### [Study text]

İstanbul
By Omer Mansur Colakoglu
ISTANBUL
Published on Dec. 9 on the website of the U.K.'s New Statesman magazine, Slavoj Zizek’s article “We need to talk about Turkey” aimed to associate Turkey with the Daesh terrorist organization in an apparent attempt at black propaganda.
Zizek, in his second article “Is something rotten in the state of Turkey”, published in the same magazine on Dec. 31, tried to respond to criticism of his previous piece.
The Slovenian academic said his initial article about the “war on terror” had led to criticism that he described as a “well-coordinated campaign”.
Acknowledging that his quoting of Turkey’s intelligence chief Hakan Fidan was “falsely attributed”, Zizek gives the following explanation:
“With regard to the statements quoted in my text and falsely attributed to Hakan Fidan, the head of Turkish intelligence, things are simple and clear. After friends informed me about these statements, I searched for them on the web and found a couple of sites with them, plus I did not find any sites denying them. So I quoted the statements, mentioning the website where I found them. After it was discovered that these statements are false, the paragraph containing them was immediately deleted. What more could I have done with my limited resources?”

### [Work item]
Using the text about Slavoj Zizek's articles on Turkey, decide whether each statement agrees with it, answering yes or no and quoting the deciding words exactly: (a) "We need to talk about Turkey" was published on Dec. 31. (b) Zizek says that he looked on the web for the statements his friends had told him about. (c) Zizek says that the paragraph containing the false statements was left in place.

### [Entries supplied]
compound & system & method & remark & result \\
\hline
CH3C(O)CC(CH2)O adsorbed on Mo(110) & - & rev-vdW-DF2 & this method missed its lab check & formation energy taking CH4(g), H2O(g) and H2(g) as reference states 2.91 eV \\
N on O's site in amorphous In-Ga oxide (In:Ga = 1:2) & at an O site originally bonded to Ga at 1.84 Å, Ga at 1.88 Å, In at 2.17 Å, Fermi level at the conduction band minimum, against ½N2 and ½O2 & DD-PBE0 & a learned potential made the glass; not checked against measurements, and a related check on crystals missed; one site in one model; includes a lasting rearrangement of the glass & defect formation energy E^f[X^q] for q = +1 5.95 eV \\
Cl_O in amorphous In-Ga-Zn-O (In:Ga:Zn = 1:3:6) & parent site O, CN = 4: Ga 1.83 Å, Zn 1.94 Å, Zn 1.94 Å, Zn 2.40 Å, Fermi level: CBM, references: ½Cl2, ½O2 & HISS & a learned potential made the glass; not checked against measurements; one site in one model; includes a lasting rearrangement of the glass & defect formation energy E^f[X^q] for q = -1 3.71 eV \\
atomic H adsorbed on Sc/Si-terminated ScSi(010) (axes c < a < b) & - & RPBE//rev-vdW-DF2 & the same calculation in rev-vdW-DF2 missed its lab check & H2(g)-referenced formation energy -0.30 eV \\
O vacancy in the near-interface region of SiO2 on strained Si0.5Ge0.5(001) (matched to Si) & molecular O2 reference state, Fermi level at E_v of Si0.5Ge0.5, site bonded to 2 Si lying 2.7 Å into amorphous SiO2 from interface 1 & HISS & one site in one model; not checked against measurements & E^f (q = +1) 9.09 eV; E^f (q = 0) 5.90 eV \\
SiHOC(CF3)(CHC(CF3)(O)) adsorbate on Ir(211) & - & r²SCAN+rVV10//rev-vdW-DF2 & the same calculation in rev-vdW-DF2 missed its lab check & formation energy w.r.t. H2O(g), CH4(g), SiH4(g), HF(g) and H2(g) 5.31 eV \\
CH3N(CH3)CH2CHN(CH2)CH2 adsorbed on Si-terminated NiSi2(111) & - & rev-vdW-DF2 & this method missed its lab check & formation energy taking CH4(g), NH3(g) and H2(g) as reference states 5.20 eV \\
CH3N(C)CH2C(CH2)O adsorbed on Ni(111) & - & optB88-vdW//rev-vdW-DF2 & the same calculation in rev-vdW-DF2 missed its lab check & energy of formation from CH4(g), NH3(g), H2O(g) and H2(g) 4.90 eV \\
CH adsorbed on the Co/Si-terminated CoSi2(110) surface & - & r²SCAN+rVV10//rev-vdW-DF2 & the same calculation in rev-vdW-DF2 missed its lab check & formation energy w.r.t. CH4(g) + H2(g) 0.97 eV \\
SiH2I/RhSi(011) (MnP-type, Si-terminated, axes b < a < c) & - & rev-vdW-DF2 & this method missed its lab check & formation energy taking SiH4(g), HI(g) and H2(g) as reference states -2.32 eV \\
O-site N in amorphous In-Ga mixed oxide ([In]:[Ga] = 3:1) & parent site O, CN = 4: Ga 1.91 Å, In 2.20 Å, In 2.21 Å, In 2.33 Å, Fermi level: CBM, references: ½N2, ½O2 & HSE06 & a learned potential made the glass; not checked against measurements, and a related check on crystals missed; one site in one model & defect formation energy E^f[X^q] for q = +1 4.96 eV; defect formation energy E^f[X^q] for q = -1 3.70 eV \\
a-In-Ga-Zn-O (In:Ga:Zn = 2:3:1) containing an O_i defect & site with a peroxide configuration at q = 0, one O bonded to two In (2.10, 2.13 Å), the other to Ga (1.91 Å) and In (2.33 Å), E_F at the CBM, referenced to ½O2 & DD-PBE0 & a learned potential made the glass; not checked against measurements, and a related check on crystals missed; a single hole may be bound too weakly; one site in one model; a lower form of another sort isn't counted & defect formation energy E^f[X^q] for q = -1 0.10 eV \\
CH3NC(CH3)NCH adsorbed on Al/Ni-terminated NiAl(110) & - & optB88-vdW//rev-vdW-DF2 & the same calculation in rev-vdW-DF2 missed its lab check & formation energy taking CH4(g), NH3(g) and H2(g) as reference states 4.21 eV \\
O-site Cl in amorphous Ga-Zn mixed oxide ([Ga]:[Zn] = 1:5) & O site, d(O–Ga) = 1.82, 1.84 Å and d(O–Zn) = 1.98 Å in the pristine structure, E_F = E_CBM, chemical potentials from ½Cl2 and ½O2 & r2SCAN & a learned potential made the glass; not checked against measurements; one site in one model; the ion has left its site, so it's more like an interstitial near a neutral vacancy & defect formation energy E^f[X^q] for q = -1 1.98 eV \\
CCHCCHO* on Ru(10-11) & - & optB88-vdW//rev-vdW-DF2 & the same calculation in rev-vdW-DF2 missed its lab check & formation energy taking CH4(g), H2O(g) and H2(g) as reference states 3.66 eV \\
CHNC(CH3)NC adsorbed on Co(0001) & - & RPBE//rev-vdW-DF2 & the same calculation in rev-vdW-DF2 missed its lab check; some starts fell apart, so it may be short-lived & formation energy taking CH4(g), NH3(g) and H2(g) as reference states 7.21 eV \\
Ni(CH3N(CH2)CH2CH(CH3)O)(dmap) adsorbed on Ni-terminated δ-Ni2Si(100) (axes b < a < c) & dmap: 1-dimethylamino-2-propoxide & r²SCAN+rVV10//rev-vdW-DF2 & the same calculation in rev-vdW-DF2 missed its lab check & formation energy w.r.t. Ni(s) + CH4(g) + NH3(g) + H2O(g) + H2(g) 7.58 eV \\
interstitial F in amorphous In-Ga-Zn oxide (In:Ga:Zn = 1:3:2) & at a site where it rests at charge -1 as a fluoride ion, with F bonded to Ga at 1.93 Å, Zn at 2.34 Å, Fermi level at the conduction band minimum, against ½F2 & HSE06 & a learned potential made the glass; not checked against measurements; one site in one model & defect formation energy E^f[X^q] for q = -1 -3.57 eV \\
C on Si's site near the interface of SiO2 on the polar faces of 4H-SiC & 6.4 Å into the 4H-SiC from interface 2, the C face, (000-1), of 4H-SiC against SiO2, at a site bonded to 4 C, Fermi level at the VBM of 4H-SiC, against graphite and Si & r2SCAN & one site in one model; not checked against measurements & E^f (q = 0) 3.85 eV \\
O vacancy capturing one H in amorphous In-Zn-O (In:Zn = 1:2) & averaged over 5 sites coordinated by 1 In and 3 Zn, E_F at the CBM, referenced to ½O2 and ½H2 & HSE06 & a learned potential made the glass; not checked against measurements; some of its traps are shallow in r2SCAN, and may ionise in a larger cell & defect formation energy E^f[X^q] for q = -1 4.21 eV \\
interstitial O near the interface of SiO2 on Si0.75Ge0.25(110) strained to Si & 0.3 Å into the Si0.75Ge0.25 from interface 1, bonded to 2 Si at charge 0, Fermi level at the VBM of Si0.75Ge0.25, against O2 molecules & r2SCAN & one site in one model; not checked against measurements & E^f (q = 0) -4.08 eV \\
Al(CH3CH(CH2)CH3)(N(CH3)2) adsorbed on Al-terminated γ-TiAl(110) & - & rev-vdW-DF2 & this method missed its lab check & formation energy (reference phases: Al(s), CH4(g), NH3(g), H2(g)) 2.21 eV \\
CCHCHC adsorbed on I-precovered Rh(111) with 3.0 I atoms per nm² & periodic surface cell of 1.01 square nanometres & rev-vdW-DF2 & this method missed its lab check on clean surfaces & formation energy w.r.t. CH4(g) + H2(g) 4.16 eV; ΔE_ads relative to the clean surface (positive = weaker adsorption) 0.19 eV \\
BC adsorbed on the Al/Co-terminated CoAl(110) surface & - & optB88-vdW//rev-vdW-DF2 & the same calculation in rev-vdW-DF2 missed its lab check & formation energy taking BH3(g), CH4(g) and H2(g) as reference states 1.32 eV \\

### [Result for this task]
(a) No: "Published on Dec. 9".
(b) Yes: "After friends informed me about these statements, I searched for them on the web".
(c) No: "the paragraph containing them was immediately deleted".